__Prompt__:
Reproduce the records in full. Alter nothing.
===== Data supplied
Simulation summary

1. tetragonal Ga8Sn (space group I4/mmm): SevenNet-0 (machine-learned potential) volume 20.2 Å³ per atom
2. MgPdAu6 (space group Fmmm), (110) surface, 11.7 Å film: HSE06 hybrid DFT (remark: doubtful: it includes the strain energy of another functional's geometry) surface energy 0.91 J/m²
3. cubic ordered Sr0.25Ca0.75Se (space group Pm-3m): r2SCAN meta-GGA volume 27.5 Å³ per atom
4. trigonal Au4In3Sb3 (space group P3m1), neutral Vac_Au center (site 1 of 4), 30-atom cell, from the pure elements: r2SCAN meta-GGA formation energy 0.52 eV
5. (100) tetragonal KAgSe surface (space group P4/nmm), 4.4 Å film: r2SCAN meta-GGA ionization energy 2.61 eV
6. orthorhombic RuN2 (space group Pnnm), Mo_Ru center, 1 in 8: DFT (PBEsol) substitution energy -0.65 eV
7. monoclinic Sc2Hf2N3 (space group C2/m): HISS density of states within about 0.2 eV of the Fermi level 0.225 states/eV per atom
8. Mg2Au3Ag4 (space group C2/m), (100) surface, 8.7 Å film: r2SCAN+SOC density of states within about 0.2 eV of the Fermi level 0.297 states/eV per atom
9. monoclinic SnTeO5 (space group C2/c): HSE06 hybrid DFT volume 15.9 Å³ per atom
==========
__Task response__:
Simulation summary

1. tetragonal Ga8Sn (space group I4/mmm): SevenNet-0 (machine-learned potential) volume 20.2 Å³ per atom
2. MgPdAu6 (space group Fmmm), (110) surface, 11.7 Å film: HSE06 hybrid DFT (remark: doubtful: it includes the strain energy of another functional's geometry) surface energy 0.91 J/m²
3. cubic ordered Sr0.25Ca0.75Se (space group Pm-3m): r2SCAN meta-GGA volume 27.5 Å³ per atom
4. trigonal Au4In3Sb3 (space group P3m1), neutral Vac_Au center (site 1 of 4), 30-atom cell, from the pure elements: r2SCAN meta-GGA formation energy 0.52 eV
5. (100) tetragonal KAgSe surface (space group P4/nmm), 4.4 Å film: r2SCAN meta-GGA ionization energy 2.61 eV
6. orthorhombic RuN2 (space group Pnnm), Mo_Ru center, 1 in 8: DFT (PBEsol) substitution energy -0.65 eV
7. monoclinic Sc2Hf2N3 (space group C2/m): HISS density of states within about 0.2 eV of the Fermi level 0.225 states/eV per atom
8. Mg2Au3Ag4 (space group C2/m), (100) surface, 8.7 Å film: r2SCAN+SOC density of states within about 0.2 eV of the Fermi level 0.297 states/eV per atom
9. monoclinic SnTeO5 (space group C2/c): HSE06 hybrid DFT volume 15.9 Å³ per atom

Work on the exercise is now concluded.